Comparative and competitive adsorption of gaseous toluene, ethylbenzene, and xylene onto natural cellulose-modified Fe3O4 nanoparticles

Abstract

Many industrial processes produce volatile organic compound (VOC) pollutants within multicomponent systems. Therefore, exploring the comparative and competitive adsorption of VOCs is of both practical and scientific interest. This study elucidates the adsorption behavior of gaseous toluene, ethylbenzene, and xylene (TEX) targeted as VOCs onto natural cellulose-modified Fe3O4 (NC-Fe3O4) nanoparticles (NPs) both individually and in multicomponent systems for the first time in the literature.

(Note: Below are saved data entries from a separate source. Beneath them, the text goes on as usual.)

Simulation summary

HfZr7C2N6 (Pm) by DFT (LDA) → density of states within about 0.4 eV of the Fermi energy 0.285 states/eV per atom
TiHf2NbC4 (P-1) by DFT-r2SCAN → density of states within about 0.4 eV of the Fermi energy 0.212 states/eV per atom
TaWMo2N4 (P3m1), substitutional boron impurity at the nitrogen site (next to 3 Mo and 3 W), 25% B doping by MS2 → density of states within about 0.4 eV of the Fermi energy 0.282 states/eV per atom
Sr4Pd8As4BiSbP2 (I4mm) by MS2 → density of states within about 0.4 eV of the Fermi energy 0.419 states/eV per atom
WMoSi4 (P4/mmm), substitutional vanadium impurity at the tungsten site, substitution level 1/4 by DFT-PBE → density of states within about 0.4 eV of the Fermi energy 0.192 states/eV per atom
WV3S4Te4 (P3m1) by DFT (LDA) → density of states within about 0.4 eV of the Fermi energy 0.571 states/eV per atom, spin polarization P close to the Fermi level -24.13 %, largest local spin magnetic moment μ_spin 0.870 μ_B
MnFe2Ni9 (P2/m) by DFT-PBE → density of states within about 0.4 eV of the Fermi energy 0.807 states/eV per atom, spin polarization P close to the Fermi level -38.86 %, largest local spin magnetic moment μ_spin 3.272 μ_B
tetragonal WSi2, substitutional chromium impurity at the tungsten site, substitution level 1/9 by DFT-PBEsol → density of states within about 0.4 eV of the Fermi energy 0.143 states/eV per atom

Compound	Symmetry	System	Theory	Remark	Formation energy [eV per atom]
CoCu	P4/mmm	1 + 1 superlattice	PBEsol	doubtful: it includes the strain energy of another functional's geometry	0.21
Mo₆IrPt	Pm3̄	superlattice with 1/1 periodicity	PET-MAD-S 1.6 (machine-learned potential)	-	-0.09
Mg3O2Se	P-3m1	-	SevenNet-l3i5 (machine-learned potential)	-	-1.88
ordered Ta₀.₅Nb₀.₅As₀.₅P₀.₅	Imm2	-	PET-OMAD-S (machine-learned potential)	-	-0.86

When Al0.8In0.2N (alloy, P63mc) is measured, the electronic permittivity is 4.57 (film, in the basal plane, 300 K, spectroscopic ellipsometry) and the size of the birefringence is 0.068 (film, at 413 nm, optically positive, spectroscopic ellipsometry). At the r²SCAN+D3(BJ) level, InAl4N5 (space group I-4m2) shows a lowest ω_opt(Γ) (< 0 if imaginary) of 120.9 cm-1, an orientationally averaged electronic relative permittivity εr,∞ of 4.750, an isotropically averaged refractive index n(λ → ∞) of 2.179 and a birefringence (ne − no) of 0.017.

At the DFT-r2SCAN level, Cu₂HgSnSe₂Te₂ (space group #42) (uniaxial strain ε = -0.5% along [010]) shows a lowest ω_opt(Γ) (< 0 if imaginary) of 32.11 cm-1.

According to HISS, Pd₂RhAl (space group #123) has a lowest ω_opt(Γ) (< 0 if imaginary) of 130.9 cm-1.

According to PET-OMAD-S (machine-learned potential), CaPdCu4 (space group F-43m) (on the lattice of CaPdAg4) has a lowest ω_opt(Γ) (< 0 if imaginary) of -48.80 cm-1.

At the DFT-HSE06 level, Y₃PBi₂ (space group #164) shows a lowest ω_opt(Γ) (< 0 if imaginary) of 72.30 cm-1.

At the PET-OMAD-S (machine-learned potential) level, Hf₂B₃C (space group #44) (at the lattice parameters of Y₂B₃C) shows a lowest ω_opt(Γ) (< 0 if imaginary) of 90.58 cm-1.

At the DFT-PBEsol level, LuGa2N3 (space group Imm2) (on the lattice of LuAl2N3) shows a lowest ω_opt(Γ) (< 0 if imaginary) of 102.7 cm-1.

At the vdW-DF level, Ag₃NbS₄ (space group #215) shows a lowest ω_opt(Γ) (< 0 if imaginary) of 23.77 cm-1.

The characterization of NC-Fe3O4 synthesized via co precipitation method was carried out with analysis techniques including BET, SEM, EDS, FTIR, and TGA-DTA. The adsorption capacities of TEX as a single-component onto NC-Fe3O4 (for 20 mg L-1 TEX inlet concentration) were found as 477, 550, and 578 mg g(-1), respectively. In contrast, with TEX in a binary-component system, the adsorption capacity of the T (for 20 mg L-1 T with 10 mg L-1 E and 10 mg L-1 X, respectively) decreased by approximately 43% and 50% for the binary-mixtures of T-E and T-X, respectively, due to competition with E and X for adsorption sites. Similarly, the adsorption capacity of the E (for 20 mg L-1 E with 10 mg L-1 X) decreased by approximately 46% due to competition with the X for adsorption sites. With TEX in a ternary-component system, the adsorption capacity of the X remained consistent, indicating its competitive dominance over the E and T. The adsorption capacity of NC-Fe3O4 followed the order of X > E > T in the ternary-component system, which agrees with the adsorption results for the single-component system. The adsorption mechanism of TEX was explained by fitting the adsorption data to diverse kinetic and isotherm models. The NC-Fe3O4 with a superior performance in terms of both reuse efficiency and adsorption capacity, could be used as a promising and renewable adsorbent for efficient treatment of VOC pollutants. The findings of the current study will contribute to a better understanding of the comparative and competitive adsorption behaviors among different VOC pollutants in relation to a given adsorbent.